Republican mayoral candidate the Rev. Charlie Winburn says it's unfair to judge him by things he wrote to a specific audience 17 years back. Now his defense has gained support from a somewhat surprising quarter, Hamilton County Commissioner Todd Portune, a Democrat.
It starts back in 1989, when Winburn published a book called Ruling and Reigning in the '90s. In it, Winburn wrote that only born-again Christians should hold public office. These days Winburn says that, if he had it to do over, he'd put it differently (see "Winburn's Revival," page 11).
Criticism of Winburn's book has exposed fissures within the Hamilton County Democratic Party, as well as Democrats' general ambivalence about the shifting role of religion in politics.
In a July 13 e-mail to fellow Democrats, Tim Burke, chair of the party, called Winburn's writings "outrageous."
"It is distinctly un-American to tell anyone that they cannot hold public office because of their religious beliefs," Burke wrote. "Such a position is as offensive as the old rules that only property owners — or whites — or men — could vote."
Burke also called "extremist" what Winburn wrote about the role of the wife as her husband's "helpmeet" who should learn her place.
On July 17 Portune responded in a letter to Burke, arguing that the e-mail had done more to hurt than help the Democrats' chances in upcoming elections.

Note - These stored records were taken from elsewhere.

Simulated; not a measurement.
{"formula": "SrNi2GeAs", "space_group": "I4mm", "property": "relaxed structure and formation energy", "method": {"name": "r²SCAN", "program": "dft", "known_error": "On compounds other than oxides and halides in our tests, it missed measured formation enthalpies by 0.06 eV per atom and volumes by 1.6% on average. Its competing phases and elements may have used any of our builds. Put on one zero, their energies agreed within 0.13 meV per atom in nine of ten, but about one magnetic run in fifty ended in another state."}, "notes": ["A learned potential took the relaxation's first steps, and DFT finished it. No distortion of lower symmetry was looked for, except any that an order of spins or orbitals brings, so the crystal may be unstable against one.", "The hull is built from a list of measured and predicted phases of these elements, in the same method. Most of those were relaxed by a learned potential and then loosely by DFT, which in a few left the potential's cell as it was.", "In our tests the cohesive energies of 22 transition metals missed by 0.4 eV per atom on average, and a compound carries its elements' errors in proportion.", "The states at the Fermi level are averaged over about 0.1 eV.", "Our list of phases has no other structure of this formula, so none was compared."], "values": {"formation_energy_eV_per_atom": -0.635, "energy_above_hull_meV_per_atom": 38, "cohesive_energy_eV_per_atom": 4.21, "band_gap_eV": 0.0, "states_at_fermi_level_per_eV_per_atom": 0.62, "unenhanced_sommerfeld_coefficient_mJ_per_K2_per_mol_of_atoms": 1.47, "density_g_per_cm3": 6.61, "volume_Å3_per_atom": 17.72, "magnetic_order": "none", "dimensions_of_bonding": 3, "is_polar": true, "nearest_neighbours_Å": {"Ni–Ge": 2.35, "Ni–As": 2.36, "Sr–As": 3.26}, "neighbours": {"Sr": "4 As at 3.26 Å and 4 Ge at 3.28 Å [1 more As at 3.73 Å]", "Ni": "2 Ge at 2.35 Å and 2 As at 2.36 Å [NiGe₂As₂ tetrahedron, angles 103 to 123°]", "Ge": "4 Ni at 2.35 Å, 1 As at 2.92 Å and 4 Sr at 3.28 Å [1 more Sr at 3.69 Å]", "As": "4 Ni at 2.36 Å, 1 Ge at 2.92 Å and 4 Sr at 3.26 Å"}, "shortest_distances_of_other_pairs_Å": {"Ni–Ni": 2.93, "Sr–Ni": 3.3}, "lowest_mixture_of_other_formulas": [{"formula": "SrAs", "space_group": "P-62m", "share_of_atoms": 0.4, "formation_energy_eV_per_atom": -1.291, "structure_is_from": "the Materials Project"}, {"formula": "Ni5Ge3", "space_group": "C2/c", "share_of_atoms": 0.4, "formation_energy_eV_per_atom": -0.27, "structure_is_from": "the Materials Project"}, {"formula": "Ni3Ge", "space_group": "Pm-3m", "share_of_atoms": 0.2, "formation_energy_eV_per_atom": -0.244, "structure_is_from": "the Materials Project"}], "energy_above_that_mixture_meV_per_atom": 38}, "structure": {"cell": {"a": 4.14, "c": 10.34}, "sites": [["Sr", "2a", 0, 0, 0], ["Ni", "4b", 0, 0.5, 0.2487], ["Ge", "2a", 0, 0, 0.3566], ["As", "2a", 0, 0, 0.6392]], "relaxed_in": "r²SCAN", "before_relaxation": {"source": "a calculated one from the Open Quantum Materials Database", "space_group": "I4mm", "cell": {"a": 4.182, "c": 10.276}, "sites": [["Sr", "2a", 0, 0, 0], ["Ni", "4b", 0, 0.5, 0.2497], ["Ge", "2a", 0, 0, 0.3611], ["As", "2a", 0, 0, 0.6381]]}}, "notes_on_the_results": {"notes": ["Through its 4 As, Sr shares edges with 4 Sr, and corners with 4 Sr (Sr–As–Sr 128°). That count leaves out Ni and Ge.", "The formation energy is relative to fcc Sr (ferromagnetic in r²SCAN, unlike the real metal; the moments lower that metal by about 8 meV per Sr atom), ferromagnetic fcc Ni, diamond Ge and black As (not its usual form).", "No lower state came from starting with parallel or opposed spins."]}, "run_times": {"relaxation_and_ground_state": ["The learned potential PET-OMat, first guess at the structure, which DFT may not use (5 atoms): 7 s on 4 vCPUs (AMD EPYC).", "r²SCAN single point, 12 runs: from 7 s (5 atoms, 392 k-points, light settings) to 21 s (10 atoms, 200 k-points, spin-polarised, light settings) on 4 vCPUs (AMD EPYC), summing to 2.9 min.", "r²SCAN relaxation, 2 runs (5 atoms, 6 steps): 20 s (512 k-points) and 31 s (972 k-points) on 4 vCPUs (AMD EPYC).", "r²SCAN single point with band energies (5 atoms, 512 k-points, bands at 210 k-points): 22 s on 4 vCPUs (AMD EPYC).", "Together these used 17 vCPU-minutes."]}}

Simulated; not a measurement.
{"formula": "C16H16O2S", "space_group": "P-1", "property": "electric field gradients and quadrupole couplings", "method": {"name": "r²SCAN+rVV10", "program": "dft", "known_error": "In our tests on 74 crystals, 83 quadrupole couplings of various elements lay typically 10% from the measured ones, and within 25% four times in five, though small ones can be far off."}, "notes": ["The gradients are for atoms at rest. Vzz is the tensor's principal value of largest size. A coupling is the size of eQVzz/h, for the isotope's tabulated quadrupole moment Q (Stone, IAEA, INDC(NDS)-0833, 2021). A site's number counts its element's sites in the structure's order.", "Our tests had no ²H. Where water or a CH₃, NH₃ or NH₄ group turns, a measured coupling is an average, and can be far smaller.", "The remaining notes are on the crystal's structure and ground state.", "In a crystal of molecules, the gap in r²SCAN+rVV10 was typically 35 to 45% narrower than by G₀W₀ in our tests."], "caution": "Some of these results are doubtful; see the notes after them.", "values": {"sites": {"C1": {"Vzz_1e21_V_per_m2": 2.38, "asymmetry": 0.33}, "C2": {"Vzz_1e21_V_per_m2": 3.54, "asymmetry": 0.23}, "C3": {"Vzz_1e21_V_per_m2": -1.21, "asymmetry": 0.96}, "C4": {"Vzz_1e21_V_per_m2": -2.61, "asymmetry": 0.7}, "C5": {"Vzz_1e21_V_per_m2": 3.43, "asymmetry": 0.14}, "C6": {"Vzz_1e21_V_per_m2": 2.82, "asymmetry": 0.04}, "C7": {"Vzz_1e21_V_per_m2": 0.67, "asymmetry": 0.28}, "C8": {"Vzz_1e21_V_per_m2": 2.31, "asymmetry": 0.25}, "C9": {"Vzz_1e21_V_per_m2": 3.38, "asymmetry": 0.28}, "C10": {"Vzz_1e21_V_per_m2": 0.77, "asymmetry": 0.32}, "C11": {"Vzz_1e21_V_per_m2": 3.12, "asymmetry": 0.26}, "C12": {"Vzz_1e21_V_per_m2": 2.14, "asymmetry": 0.29}, "C13": {"Vzz_1e21_V_per_m2": 3.53, "asymmetry": 0.9}, "C14": {"Vzz_1e21_V_per_m2": 2.99, "asymmetry": 0.27}, "C15": {"Vzz_1e21_V_per_m2": -1.98, "asymmetry": 0.53}, "C16": {"Vzz_1e21_V_per_m2": 0.74, "asymmetry": 0.68}, "H1": {"Vzz_1e21_V_per_m2": 2.87, "asymmetry": 0.08, "isotope": "2H", "quadrupole_coupling_size_MHz": 0.198, "highest_NQR_line_MHz": 0.153}, "H2": {"Vzz_1e21_V_per_m2": 2.88, "asymmetry": 0.05, "isotope": "2H", "quadrupole_coupling_size_MHz": 0.199, "highest_NQR_line_MHz": 0.152}, "H3": {"Vzz_1e21_V_per_m2": 2.78, "asymmetry": 0.03, "isotope": "2H", "quadrupole_coupling_size_MHz": 0.192, "highest_NQR_line_MHz": 0.145}, "H4": {"Vzz_1e21_V_per_m2": 2.77, "asymmetry": 0.03, "isotope": "2H", "quadrupole_coupling_size_MHz": 0.192, "highest_NQR_line_MHz": 0.145}, "H5": {"Vzz_1e21_V_per_m2": 2.74, "asymmetry": 0.03, "isotope": "2H", "quadrupole_coupling_size_MHz": 0.19, "highest_NQR_line_MHz": 0.144}, "H6": {"Vzz_1e21_V_per_m2": 2.82, "asymmetry": 0.04, "isotope": "2H", "quadrupole_coupling_size_MHz": 0.195, "highest_NQR_line_MHz": 0.148}, "H7": {"Vzz_1e21_V_per_m2": 2.83, "asymmetry": 0.08, "isotope": "2H", "quadrupole_coupling_size_MHz": 0.195, "highest_NQR_line_MHz": 0.151}, "H8": {"Vzz_1e21_V_per_m2": 2.83, "asymmetry": 0.05, "isotope": "2H", "quadrupole_coupling_size_MHz": 0.196, "highest_NQR_line_MHz": 0.149}, "H9": {"Vzz_1e21_V_per_m2": 2.86, "asymmetry": 0.09, "isotope": "2H", "quadrupole_coupling_size_MHz": 0.198, "highest_NQR_line_MHz": 0.153}, "H10": {"Vzz_1e21_V_per_m2": 2.87, "asymmetry": 0.05, "isotope": "2H", "quadrupole_coupling_size_MHz": 0.199, "highest_NQR_line_MHz": 0.151}, "H11": {"Vzz_1e21_V_per_m2": 2.86, "asymmetry": 0.07, "isotope": "2H", "quadrupole_coupling_size_MHz": 0.198, "highest_NQR_line_MHz": 0.152}, "H12": {"Vzz_1e21_V_per_m2": 2.78, "asymmetry": 0.03, "isotope": "2H", "quadrupole_coupling_size_MHz": 0.192, "highest_NQR_line_MHz": 0.146}, "H13": {"Vzz_1e21_V_per_m2": 2.75, "asymmetry": 0.03, "isotope": "2H", "quadrupole_coupling_size_MHz": 0.19, "highest_NQR_line_MHz": 0.144}, "H14": {"Vzz_1e21_V_per_m2": 2.75, "asymmetry": 0.03, "isotope": "2H", "quadrupole_coupling_size_MHz": 0.19, "highest_NQR_line_MHz": 0.144}, "H15": {"Vzz_1e21_V_per_m2": 2.44, "asymmetry": 0.16, "isotope": "2H", "quadrupole_coupling_size_MHz": 0.169, "highest_NQR_line_MHz": 0.133}, "H16": {"Vzz_1e21_V_per_m2": 2.79, "asymmetry": 0.02, "isotope": "2H", "quadrupole_coupling_size_MHz": 0.193, "highest_NQR_line_MHz": 0.146}, "O1": {"Vzz_1e21_V_per_m2": 12.9, "asymmetry": 0.26, "Vzz_axis": "at 45° to the line to its nearest atom, an H", "isotope": "17O", "quadrupole_coupling_size_MHz": 7.97, "highest_NQR_line_MHz": 2.36}, "O2": {"Vzz_1e21_V_per_m2": -12.9, "asymmetry": 0.4, "Vzz_axis": "at 86° to its shortest bond (to C)", "isotope": "17O", "quadrupole_coupling_size_MHz": 7.98, "highest_NQR_line_MHz": 2.32}, "S": {"Vzz_1e21_V_per_m2": -22.6, "asymmetry": 0.85, "isotope": "33S", "quadrupole_coupling_size_MHz": 37.9, "highest_NQR_line_MHz": 21.1}}}, "structure": {"cell": {"a": 7.464, "b": 8.013, "c": 11.378, "alpha": 85.6, "beta": 83.23, "gamma": 71.89}, "sites": [["C", "2i", 0.0401, 0.4417, 0.2149], ["C", "2i", 0.0661, 0.709, 0.0517], ["C", "2i", 0.1128, 0.3067, 0.9075], ["C", "2i", 0.1275, 0.4417, 0.8225], ["C", "2i", 0.2151, 0.4595, 0.1726], ["C", "2i", 0.2299, 0.5946, 0.0912], ["C", "2i", 0.2395, 0.9971, 0.3492], ["C", "2i", 0.237, 0.7051, 0.4436], ["C", "2i", 0.2516, 0.8723, 0.455], ["C", "2i", 0.246, 0.4025, 0.5194], ["C", "2i", 0.2571, 0.5818, 0.5377], ["C", "2i", 0.2781, 0.9176, 0.5656], ["C", "2i", 0.2801, 0.1799, 0.9535], ["C", "2i", 0.2945, 0.7996, 0.6638], ["C", "2i", 0.2893, 0.629, 0.6485], ["C", "2i", 0.307, 0.8654, 0.7815], ["H", "2i", 0.0316, 0.3361, 0.2784], ["H", "2i", 0.0731, 0.8148, -0.0118], ["H", "2i", 0.0937, 1.0476, 0.3258], ["H", "2i", 0.1361, 0.3705, 0.5808], ["H", "2i", 0.168, 0.9525, 0.8141], ["H", "2i", 0.2862, 0.1085, 0.3662], ["H", "2i", 0.2143, 0.6684, 0.3578], ["H", "2i", 0.2136, 0.3947, 0.4294], ["H", "2i", 0.2862, 0.0483, 0.577], ["H", "2i", 0.3416, 0.367, 0.2045], ["H", "2i", 0.3668, 0.6104, 0.0603], ["H", "2i", 0.4053, 0.9431, 0.7733], ["H", "2i", 0.3268, 0.9301, 0.2725], ["H", "2i", 0.3803, 0.3023, 0.5338], ["H", "2i", 0.3685, 0.969, 0.0479], ["H", "2i", 0.3495, 0.7598, 0.8483], ["O", "2i", 0.2453, 0.0575, 0.029], ["O", "2i", 0.4429, 0.1852, 0.9227], ["S", "2i", 0.3486, 0.4628, 0.763]], "relaxed_in": "r²SCAN+rVV10", "starting_structure": "a measured one from the Crystallography Open Database"}, "ground_state": {"method": "r²SCAN+rVV10", "program": "dft", "energy_above_hull_meV_per_atom": 130, "magnetic_order": "none"}, "notes_on_the_results": {"notes": ["By Löwdin's projections, O1's p orbital along the axis of Vzz holds 1.36 electrons, and the two across it 1.74 each on average; O2's p orbital along the axis of Vzz holds 1.80 electrons, and the two across it 1.50 each on average. These counts move charge from anions to cations, so they compare only between sites with like neighbours, and to about 0.03 electron. In our tests such counts followed large changes of a gradient, but not always those of about 10%.", "Where the asymmetry is near 1, Vzz's sign and axis say little.", "The remaining notes are on the crystal's structure and ground state.", "Its volume ends 7% smaller than in the measured structure from which it began. The calculation leaves out thermal and zero-point expansion."]}, "run_times": {"this_property": ["r²SCAN+rVV10 single point with electric field gradients (70 atoms, 75 k-points): 32 s on 16 vCPUs (AMD EPYC).", "r²SCAN+rVV10 single point (70 atoms, 75 k-points): 49 s on 16 vCPUs (AMD EPYC).", "Together these used 22 vCPU-minutes."]}}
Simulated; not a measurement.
{"formula": "Cu6Hg3As4S12", "space_group": "R3", "property": "point defect", "of": {"defect": "Ge on As's site", "site": ["As", "3a", 0, 0, 0.3093]}, "method": {"name": "HSE06 supercell at one k-point, with the atoms held where r²SCAN left them after a search in PBEsol, and corrected for its size", "program": "VASP 6.6.1, with our DFT code for the band gap and the permittivities, and pydefect 0.10.1 for the correction"}, "notes": ["Only the nearest neighbours are listed, so longer bonds may be left out.", "A shallow level's depth isn't the hybrid's own, since the model takes its mass and permittivity from the study in r²SCAN.", "The remaining notes are on the crystal's structure and ground state.", "r²SCAN puts Cu's and Ag's filled d levels too high, so such a compound's gap is typically 0.6 to 1.1 eV too narrow, and can close."], "caution": "Some of these results are doubtful; see the notes after them.", "values": {"host_band_gap_eV": 1.25, "stable_charges": [0, -1], "transition_levels": [{"charges": "0/-1", "above_valence_band_eV": 0.04, "below_conduction_band_eV": 1.21, "kind": "shallow acceptor"}]}, "structure": {"cell": {"a": 13.78, "c": 9.332}, "sites": [["Cu", "9b", 0.0347, 0.5964, 0], ["Cu", "9b", 0.0515, 0.1551, 0.6728], ["Hg", "9b", 0.109, 0.3638, 0.9971], ["As", "3a", 0, 0, 0.3093], ["As", "9b", 0.1698, 0.1164, 0.9906], ["S", "9b", 0.0386, 0.6099, 0.754], ["S", "9b", 0.0588, 0.1665, 0.4266], ["S", "9b", 0.11, 0.3448, 0.7197], ["S", "9b", 0.1933, 0.1295, 0.7486]], "relaxed_in": "r²SCAN", "starting_structure": "a measured one from the Crystallography Open Database"}, "ground_state": {"method": "r²SCAN", "program": "our DFT code", "energy_above_hull_meV_per_atom": 29, "magnetic_order": "none"}, "notes_on_the_results": {"notes": ["Charges from +1 to −1 were calculated, in a supercell of 50 atoms whose images lie 10.1 Å apart. There, at one mean-value k-point, away from Γ, VASP relaxed nine defect structures with PBEsol, and then, with r²SCAN, the best at each charge that the defect held. A relaxation stops, often at its first step in the second functional, once it is predicted to gain under 4 meV more in the first or 8 meV in the second, and that gain is counted. One that runs out of steps may have up to 50 meV left. The size correction (after Kumagai and Oba) uses a static permittivity of 15.3 to 15.5 by axis, from our DFT code's perturbation theory with r²SCAN. That functional gives this crystal a direct gap of only 0.53 eV, so the permittivity is a rough one, from a coarse k-mesh that avoids the points of high symmetry. Of two sites it is on the one that is lowest at a charge of −1, by 0.09 eV in PBEsol. Its other charges were started only there, and on another site its levels may differ.", "VASP then ran HSE06 on two of the defect's structures and on the perfect cell, with the atoms held. Those are the states that were stable in r²SCAN or might become so, and the hybrid hasn't tested any other charge. The valence-band top is the perfect cell's highest level, moved by r²SCAN's step from its k-point to the true top, and the gap of 1.2 eV is HSE06's by our DFT code. These values leave out spin–orbit coupling, which hardly changes the ground state's gap.", "As the Fermi level rises through the gap, the defect's charge goes from 0 to −1. (0/−1) is shallow: no deeper state of its hole was found, and a hydrogen-like model with a calculated band mass of 0.71 free-electron masses binds it by roughly 0.041 eV. No positive state was found to be stable in the gap.", "Counting from the valence-band top, the study from r²SCAN's energies, in the same gap, has (0/−1) shallow, about 0.041 eV from the valence-band top by a hydrogen-like model.", "At a charge of −1, it has 3 S at 2.37 Å, where As had 3 S at 2.29 Å.", "In HSE06 some of the charge is in a band at a charge of 0, so that state is left out.", "These further numbers aren't settled. A state at a charge of 0 isn't counted, since some of the charge is in a band. If it is counted, then by HSE06's own states, at 0 and −1, (0/−1) lies 0.09 eV above the valence-band top. The energy of so spread a hole depends on the cell. At its one k-point, the perfect crystal's highest filled level lies 0.23 eV below the valence-band top, and the hole gains up to 0.13 eV by exchange with itself."], "on_the_method": {"known_error": "Twenty donors' levels were 0.13 eV from measured ones on average, but the eight deeper than 0.1 eV were 0.3 off and the worst 1.2."}}, "run_times": {"this_property": ["Our DFT code, HSE06 single point with band energies (25 atoms, 28 k-points, bands at 2 k-points): 4.8 min on 16 vCPUs (AMD EPYC).", "Our DFT code, r²SCAN single point with band energies (25 atoms, 54 k-points, bands at 4 k-points): 15 s on 16 vCPUs (AMD EPYC).", "Our DFT code, r²SCAN DFPT permittivity and Born charges with their ground state (25 atoms, 3×3×3 k-mesh): 11 min on 16 vCPUs (AMD EPYC).", "Our DFT code, r²SCAN DFPT Γ-point phonons with their ground state (25 atoms, 3×3×3 k-mesh): 2.9 min on 16 vCPUs (AMD EPYC).", "pydefect, finite-size charge corrections, 9 runs: 2 to 3 s each on 4 vCPUs, summing to 19 s.", "Its runs, timed or not, include those on the perfect crystal, and the semilocal search for the defect's structures."]}}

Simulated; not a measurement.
{"formula": "Ba2Pd7In12", "space_group": "P-6", "property": "relaxed structure and formation energy", "method": {"name": "r²SCAN", "program": "dft", "known_error": "On alloys and other crystals with few anions or none in our tests, it missed measured formation enthalpies by 0.05 eV per atom and volumes by 1.5% on average. Its competing phases and elements may have used any of our builds. Put on one zero, their energies agreed within 0.13 meV per atom in nine of ten, but about one magnetic run in fifty ended in another state."}, "notes": ["A learned potential took the relaxation's first steps, and DFT finished it. No distortion of lower symmetry was looked for, except any that an order of spins or orbitals brings, so the crystal may be unstable against one.", "The hull is built from a list of measured and predicted phases of these elements, in the same method. Most of those were relaxed by a learned potential and then loosely by DFT, which in a few left the potential's cell as it was.", "In our tests the cohesive energies of 22 transition metals missed by 0.4 eV per atom on average, and a compound carries its elements' errors in proportion.", "The states at the Fermi level are averaged over about 0.1 eV.", "A label such as Ba1 counts that element's sites, in the structure's order.", "The formation energy is relative to bcc Ba, fcc Pd (ferromagnetic in r²SCAN, unlike the real metal; the moments lower that metal by about 10 meV per Pd atom) and tetragonal In.", "Our list of phases has no other structure of this formula, so none was compared."], "structure": {"cell": {"a": 10.977, "c": 4.464}, "sites": [["Ba", "1a", 0, 0, 0], ["Ba", "1d", "1/3", "2/3", 0.5], ["Pd", "1e", "2/3", "1/3", 0], ["Pd", "3j", 0.0283, 0.4504, 0], ["Pd", "3k", 0.2534, 0.2386, 0.5], ["In", "3j", 0.1364, 0.7414, 0], ["In", "3j", 0.3784, 0.1959, 0], ["In", "3k", 0.0272, 0.2815, 0.5], ["In", "3k", 0.5453, 0.4212, 0.5]], "relaxed_in": "r²SCAN", "before_relaxation": {"source": "a calculated one from the Alexandria database", "space_group": "P-6", "cell": {"a": 11.085, "c": 4.502}, "sites": [["Ba", "1a", 0, 0, 0], ["Ba", "1d", "1/3", "2/3", 0.5], ["Pd", "1e", "2/3", "1/3", 0], ["Pd", "3j", 0.0299, 0.4494, 0], ["Pd", "3k", 0.2533, 0.2375, 0.5], ["In", "3j", 0.1365, 0.7393, 0], ["In", "3j", 0.378, 0.1958, 0], ["In", "3k", 0.0278, 0.28, 0.5], ["In", "3k", 0.5455, 0.4218, 0.5]]}}, "values": {"formation_energy_eV_per_atom": -0.576, "energy_above_hull_meV_per_atom": 26, "cohesive_energy_eV_per_atom": 3.51, "band_gap_eV": 0.0, "states_at_fermi_level_per_eV_per_atom": 0.37, "unenhanced_sommerfeld_coefficient_mJ_per_K2_per_mol_of_atoms": 0.87, "density_g_per_cm3": 8.55, "volume_Å3_per_atom": 22.18, "magnetic_order": "none", "dimensions_of_bonding": 3, "is_polar": false, "nearest_neighbours_Å": {"Pd–In": 2.73, "Ba–In": 3.48, "Ba–Pd": 3.51}, "neighbours": {"Ba1": "6 Pd at 3.51 Å and 12 In (3 at 3.60, 6 at 3.70 and 3 at 3.81 Å)", "Ba2": "9 In (6 at 3.48 and 3 at 3.87 Å) and 6 Pd at 3.73 Å", "Pd1": "9 In (3 at 2.74 and 6 at 3.00 Å) [tricapped trigonal prism]", "Pd2": "7 In at 2.73 to 2.90 Å, 1 Pd at 3.51 Å and 2 Ba at 3.73 Å [1 more In at 3.64 Å]", "Pd3": "7 In at 2.75 to 2.92 Å and 2 Ba at 3.51 Å", "In1": "4 Pd (3 at 2.80 and 1 at 2.88 Å), 3 In (1 at 3.06 and 2 at 3.13 Å) and 3 Ba (2 at 3.48 and 1 at 3.81 Å) [2 more In at 3.75 Å]", "In2": "4 Pd (1 at 2.73, 1 at 2.74 and 2 at 2.78 Å), 7 In at 3.06 to 3.49 Å and 1 Ba at 3.60 Å", "In3": "4 Pd (1 at 2.75, 2 at 2.90 and 1 at 2.92 Å), 5 In (2 at 3.08, 1 at 3.09 and 2 at 3.13 Å) and 3 Ba (2 at 3.70 and 1 at 3.87 Å)", "In4": "5 Pd (3 at 2.80 and 2 at 3.00 Å) and 7 In at 3.09 to 3.49 Å"}, "lowest_mixture_of_other_formulas": [{"formula": "Pd2In3", "space_group": "P-3m1", "share_of_atoms": 0.556, "formation_energy_eV_per_atom": -0.556, "structure_is_from": "the Materials Project"}, {"formula": "BaPdIn2", "space_group": "Cmcm", "share_of_atoms": 0.318, "formation_energy_eV_per_atom": -0.685, "structure_is_from": "the Materials Project"}, {"formula": "BaPd2In5", "space_group": "Immm", "share_of_atoms": 0.127, "formation_energy_eV_per_atom": -0.594, "structure_is_from": "Alexandria"}], "energy_above_that_mixture_meV_per_atom": 26}, "notes_on_the_results": {"notes": ["No lower state came from starting with parallel spins."]}, "run_times": {"relaxation_and_ground_state": ["The learned potential PET-MAD, first guess at the structure, which DFT may not use (21 atoms): 16 s on 4 vCPUs (AMD EPYC).", "r²SCAN single point (21 atoms, 45 k-points, spin-polarised): 80 s on 4 vCPUs (Intel Xeon).", "r²SCAN single point, 4 runs (21 atoms): from 19 s (128 k-points, light settings) to 53 s (128 k-points, spin-polarised, light settings) on 16 vCPUs (Intel Xeon), summing to 2.4 min.", "r²SCAN relaxation (21 atoms, 128 k-points, 6 steps): 73 s on 16 vCPUs (Intel Xeon).", "r²SCAN single point with band energies (21 atoms, 144 k-points, bands at 78 k-points): 49 s on 16 vCPUs (Intel Xeon).", "Together these used 77 vCPU-minutes."]}}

"In the few days since publication, your statement has done more to energize Mr. Winburn's base, transform him into a sympathetic candidate and create wedge issues against Democrats and our candidates," Portune wrote. "By concentrating the party's focus of its attack on Mr. Winburn on something he wrote 17 years ago, as opposed to differentiating policy and practice over his political and public career, you shortchange the debate and cast the Democratic Party as narrow, petty and personal."
Not only did Burke sidetrack intelligent debate, but also handed ammunition to those who like to frame Democrats as godless heathens, according to Portune.
"Your statement will undoubtedly be viewed as an attack on Christianity, despite the fact that I am certain that was not your intent," Portune wrote. "(The comments) propagate the stereotype that Democrats oppose faith and people of faith. We do not. But when you attack the writing of a minister to his flock of 17 years ago as the reason for your opposition, your intent, innocent as it may have been, will get completely lost in translation."
Portune also said that his support for Democratic candidates is motivated by their respective merits, not by the fear that Winburn's religious views will warp his approach to public policy.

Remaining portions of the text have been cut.